I am authorized to say that Justice BENDER joins in this dissent.

. In section II.B, I cite to numerous cases in which the failure to give a lesser included offense constituted reversible error. These include People v. Shaw, 646 P.2d 375 (Colo.1982), Read v. People, 119 Colo. 506, 205 P.2d 233 (1949) and Crawford v. People, 12 Colo. 290, 20 P. 769 (1889).

. A later Tenth Circuit case, Mullins v. Evans, 622 F.2d 504 (10th Cir.1980) labeled Mullins' trial in state court a sham in which the defense made every possible attempt to ensure the jury convicted him of first-degree murder.

. Section 18-3-104(l)(c), C.R.S. (1973), the manslaughter statute which Mullins cites stated: "With intent to cause the death of a person other than himself, under circumstances where the act causing the death was performed, not after deliberation, upon a sudden heat of passion, caused by a serious and highly provoking act of the intended victim, affecting the person killing sufficiently to excite an irresistible passion in a reasonable person .... ” (emphasis added).

. When Favors was decided, the offense of criminally negligent homicide could be committed either by conduct amounting to criminal negligence or by intentionally causing the death of a person in a good faith but unreasonable belief that justification existed under section 18-3-105(1), C.R.S. (1973.). Defendant Favors sought an instruction on an intentional act, and this is not the same instruction that Mata-Medina requested.
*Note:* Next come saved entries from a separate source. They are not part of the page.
S_Mo at the (211) twin boundary in C11b MoSi<sub>2</sub>, substitutional at a Mo site 0.8 Å from the GB plane, one solute per 0.85 nm² by DFT (r2SCAN) (remark: not checked against measurements; the solute relaxes over 1 Å off that site) → E<sub>seg</sub> vs. substitutional solute in bulk MoSi<sub>2</sub> (E<sub>seg</sub> < 0: segregation favored) -2.40 eV
Sb substituting for Si at the coincidence interface of tetragonal MoSi2(110) with Si-terminated 3C-SiC(111), on the highest-compression Si site, 1 solute per 0.71 nm², 4:9 surface-cell ratio, 0.1° in-plane rotation, SiC under -2% and -2.3% strain by DFT (r2SCAN) (remark: not checked against measurements; an idealized interface, with no sites tried inside the SiC) → E<sub>seg</sub> vs. substitutional solute in bulk MoSi<sub>2</sub> (E<sub>seg</sub> < 0: segregation favored) -0.13 eV
S substituting for Mo at the coincidence interface of tetragonal MoSi<sub>2</sub>(110) with Ta-terminated WC-type TaN(0001), one solute per 0.71 nm² of interface, lattice-matched at 4:9 surface cells with a 0.1° twist, mismatch strain of 2.8% and 2.5% taken up by TaN by RPBE (remark: not checked against measurements; an idealized interface, with no sites tried inside the TaN; the solute relaxes over 1 Å off that site) → min E<sub>seg</sub> vs. substitutional solute in bulk MoSi<sub>2</sub> (E<sub>seg</sub> < 0: segregation favored) -3.04 eV
S substituting for Si at the metastable form of the coincidence interface of tetragonal MoSi2(110) with O-terminated α-quartz SiO2(0001), one solute per 1.59 nm² of interface, lattice-matched at 9:7 surface cells with a 19° twist, mismatch strain of 4.4% and 4% taken up by SiO<sub>2</sub> by DFT (PBEsol) (remark: not checked against measurements; an idealized interface, with no sites tried inside the SiO2; the partner has distorted; the clean interface may be only metastable) → min E<sub>seg</sub> vs. substitutional solute in bulk MoSi<sub>2</sub> (E<sub>seg</sub> < 0: segregation favored) -2.16 eV
Si in place of Mo at the MoSi<sub>2</sub>(110) (tetragonal) / TiN(111) (Ti-terminated) coincidence interface, 1 antisite/0.71 nm², 4:9 surface-cell match, twist angle 0.1°, strain in TiN of 0.9% and 0.6% by DFT (r2SCAN) (remark: not checked against measurements; an idealized interface, with no sites tried inside the TiN) → min E<sub>seg</sub> vs. substitutional solute in bulk MoSi<sub>2</sub> (E<sub>seg</sub> < 0: segregation favored) -4.19 eV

First-principles data

Q: What does r2SCAN give for a magnesium-for-bismuth substitution in mullite-type Bi2Fe4O9 (1 in every 4 substituted) (remark: not the ground state)?
A: The energy of substitution is -1.53 eV.

Task: estimate the r2SCAN result for a Ti4Nb3Pt2(10-10) slab in P-3m1 (7.7 Å slab).
Answer: surface energy per unit area 2.52 J/m^2

Task: estimate the optB86b-vdW result for a B5P2AsSb2(010) slab in Imm2 (6.8 Å slab).
Answer: conduction band minimum below the vacuum level 4.87 eV

Q: What does LDA give for the neutral copper self-interstitial in BeCu2Cl4 in I-42m (35-atom supercell) (remark: doubtful: the moment doesn't fit the electron count, so bands are partly filled on this k-mesh)?
A: The net spin magnetisation per cell is 0.776 Bohr magnetons and the maximum spin magnetic moment on a single atom is 0.118 Bohr magnetons.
First-principles data

MS2 gives CoMgSb (cobalt magnesium antimonide) (No. 216) a formation energy of -0.15 eV/atom.
HSE06 predicts that PbSi3 (lead silicide) (No. 156) has a computed band gap of 0.00 eV.
r2SCAN predicts that YInO3 (Pnma) (-0.8% biaxial strain in the (010) plane) has a longest distance from In to its first shell of neighbours of 2.229 Å and a strain normal to the (010) plane of 1.140 %.
r2SCAN0 predicts that PdPtSn2S8 (palladium platinum tin sulfide) (No. 2) (+2.4% biaxial strain in the (100) plane) has a computed smallest direct gap of 2.299 eV.
r2SCAN predicts that Ga4BAs3Sb2 (No. 160) (on the lattice of Al4BAs3Sb2) has a mean distance to the nearest neighbour of 2.411 Å and a mean distance from the Ga site to its 4 nearest neighbours of 2.531 Å.
LDA gives Ga4AlAs2Bi3 (Imm2) (on the lattice of Ga4AlAs2Sb3) a computed band gap of 0.00 eV.
M06-SX gives Ga2AsPS6Se2 (No. 1) a computed band gap of 2.94 eV.
LDA gives CoMo3 intermetallic (No. 71) (-0.5% uniaxial strain along [001]) a magnetic moment of 0.25 μB/atom.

. People v. Cornell, 466 Mich. 335, 646 N.W.2d 127, 144 n. 19 (2002) calls for a "consideration *990of the 'entire cause' ” to determine whether an error is reversible, citing People v. Beach, 429 Mich. 450, 418 N.W.2d 861 (1988). Thus, although it may be harmless error when a jury rejects an intermediate offense and convicts of a greater one, that conclusion should only be reached after a review of the record. Indeed, Michigan supports my view of harmless error analysis. In People v. Beach, 429 Mich. 450, 418 N.W.2d 861, 879 (1988), the court explains that generally, the rejection of an intermediate offense suggests that the jury’s verdict is sound, but that is not a forgone conclusion. Rather, for this rule to apply, "the intermediate charge rejected by the jury would necessarily have to indicate a lack of likelihood that the jury would have adopted the lesser requested charge.” Id.
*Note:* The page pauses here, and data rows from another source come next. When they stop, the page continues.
Computed values

compound	space group	theory	bulk elastic modulus [GPa]	experiment
AgLaO2	R-3m	DFT-r2SCAN	99	-
bismuth oxide	Pbca	DFT-PBEsol	24	Bi2O3 (alpha, monoclinic, P21/c): bulk modulus = 85.4 GPa (powder, 300 K, high-pressure synchrotron XRD)
2H-tungsten sulfoselenide	-	r2SCAN+rVV10	57	-
BSCl	P63mc	r2SCAN+rVV10	45	-
V4CaO10	Pmm2	r2SCAN+U	61	-
RuTl4F6	R-3c	DFT-r2SCAN	34	-
Os4ThAs10P2	C2/m	DFT-PBEsol	156	-
Ag3Cd3Ga11Te20	R3	r2SCAN+rVV10	24	-
FeAlV2O8	P-1	r2SCAN+U	160	-
LuYO4	Cm	DFT-r2SCAN	165	-
SnZn2As2Se	I-4m2	DFT-r2SCAN	63	-
Bi2Ag4O5	Pnna	r2SCAN+rVV10	55	-
Ag2CoSnS4	I-4	r2SCAN+rVV10	66	-
Bi9K23O24	Cm	r2SCAN+rVV10	32	-
BiCoO(PO4)	P21/c	r2SCAN+U	89	-
Hg2In4O2S5Cl2	Pm	r2SCAN+rVV10	38	-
DFT results

cubic TaRuCoZn(110) (F-43m), 12.7 Å film by HSE06 hybrid DFT -> work function Φ 4.50 eV
La4GeSb, (001) film, about 9 Å thick (on the ordered crystal's own axes), with Bi for the outermost Sb by r2SCAN meta-GGA -> work function Φ 3.52 eV
HfNb2Ge, film, in (001) orientation,, about 8 Å thick (on the ordered crystal's own axes) by DFT (PBEsol) -> work function Φ 4.26 eV
Au5Al, film, in (10-10) orientation,, about 13 Å thick ({11-20} on the underlying hexagonal axes), with Hg for the outermost Au by HSE06 hybrid DFT -> work function Φ 4.45 eV
TiVAl2 (P4/mmm), (110) surface, 3.8 Å film by TM -> work function Φ 4.12 eV
orthorhombic RuGa2(001) (Fddd), 13.0 Å film by r²SCAN+D3(BJ)-ATM -> work function Φ 4.41 eV
trigonal Fe5Si(11-20) (P-3m1), 5.9 Å film by r2SCAN meta-GGA -> work function Φ 4.80 eV
orthorhombic WP2(100) (Cmc2_1), 9.5 Å film by HISS -> work function Φ 4.95 eV
Ag6Al, film, in (101) orientation,, about 9 Å thick ({771} on the underlying cubic axes) by r2SCAN meta-GGA -> work function Φ 4.18 eV
Sc2IrCoGa4 (Amm2), (010) surface, 10.2 Å film by r2SCAN meta-GGA -> work function Φ 4.41 eV
tetragonal CaNbRh2(110) (P4/mmm), 6.7 Å film by rev-vdW-DF2 -> work function Φ 3.82 eV
rhombohedral Mg2YCu2Ge2(11-20) (R-3m), 10.5 Å film by DFT (PBEsol) -> work function Φ 4.02 eV
ScPdAuZn (F-43m), (110) surface, 6.8 Å film by DFT-LDA -> work function Φ 3.91 eV
rhombohedral Rh3Cu(10-10) (R-3m), 7.7 Å film by HSE06 hybrid DFT -> work function Φ 4.73 eV
MoReS4 (Pmmn), sheet, 2 layers by rev-vdW-DF2 -> work function Φ 4.66 eV
tetragonal Ti5AlPb2(101) (I4/mcm), 11.6 Å film by HSE12s -> work function Φ 3.85 eV
rhombohedral Y4PdAg2Ga(10-10) (R-3m), 7.2 Å film by r2SCAN meta-GGA -> work function Φ 3.13 eV
trigonal In2GaP2As(11-20) (P-3m1), 9.5 Å film by r2SCAN meta-GGA -> work function Φ 5.02 eV
RuCoCuAl (F-43m), (110) surface, 8.2 Å film by HSE06 hybrid DFT (remark: doubtful) -> work function Φ 4.39 eV
monoclinic Ti2NbPd8(100) (C2/m), 13.2 Å film by r²SCAN+rVV10 -> work function Φ 3.79 eV
V2GaC MAX phase(10-10), 5.0 Å film by r2SCAN meta-GGA -> work function Φ 4.49 eV
rhombohedral Y4Ag2ZnAl(10-10) (R-3m), 7.3 Å film by DFT (PBEsol) -> work function Φ 3.33 eV
tetragonal TiVGe(001) (I4/mmm), 13.8 Å film by r2SCAN meta-GGA -> work function Φ 3.46 eV
Ca2Pd2In3, film, in (110) orientation,, about 8 Å thick (on the ordered crystal's own axes), with Sr for the outermost Ca by r2SCAN meta-GGA -> work function Φ 2.68 eV
orthorhombic Ti2ZnN(001) (Cmcm), 6.2 Å film by rVV10 -> work function Φ 4.05 eV
MoVS4, free-standing 2D crystal by r²SCAN+SOC -> work function Φ 6.13 eV
CoO (P63mc), (10-10) surface, 4.7 Å film by DFT (PBEsol) (remark: not the ground state) -> work function Φ 5.38 eV; vs lab value: CoO (Fm-3m): work function = 4.6 eV (photoemission spectroscopy)
rhombohedral Ta2VC2(11-20) (R-3m), 9.2 Å film by HISS+SOC -> work function Φ 3.48 eV
tetragonal LaPb(001) (I4_1/amd), 11.0 Å film by r2SCAN meta-GGA -> work function Φ 2.90 eV
monoclinic Au3InAl(010) (P2_1/m), 4.3 Å film by DFT (PBEsol) -> work function Φ 4.52 eV
rhombohedral Co4Cu(10-11) (R-3m), 4.2 Å film by r2SCAN meta-GGA -> work function Φ 4.49 eV
YFeSi (P4/nmm), (100) surface, 8.0 Å film by BEEF-vdW -> work function Φ 3.79 eV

The majority also cites State v. Allen, 69 S.W.3d 181, 191 (Tenn.2002) for the same proposition. However, that case states that under a harmless error inquiry "a reviewing court should conduct a thorough examination of the record, including the evidence presented at trial, the defendant’s theory of defense, and the verdict returned by the jury. A reviewing court may find the error harmless because the jury, by finding the defendant guilty of the highest offense, to the exclusion of immediately lesser offense, necessarily rejected all other lesser-included offenses.” Id. at 191 (emphasis added). Thus, Tennessee does not support a categorical harmless error rule, but supports thorough review. Such review is especially appropriate in this factually close case.

. The majority also relies on State v. Daniels, 40 P.3d 611, 620-21 (Utah 2002). But, I would find that case factually distinguishable. The defendant participated in the murder of a fellow inmate in prison where he held the legs of the victim, while another repeatedly stabbed the victim with a shank, and the defendant bragged about the sound and feel of the shank entering and exiting the victim’s body. Id. at 615. I do not believe that this evidence supports the giving of an instruction on manslaughter.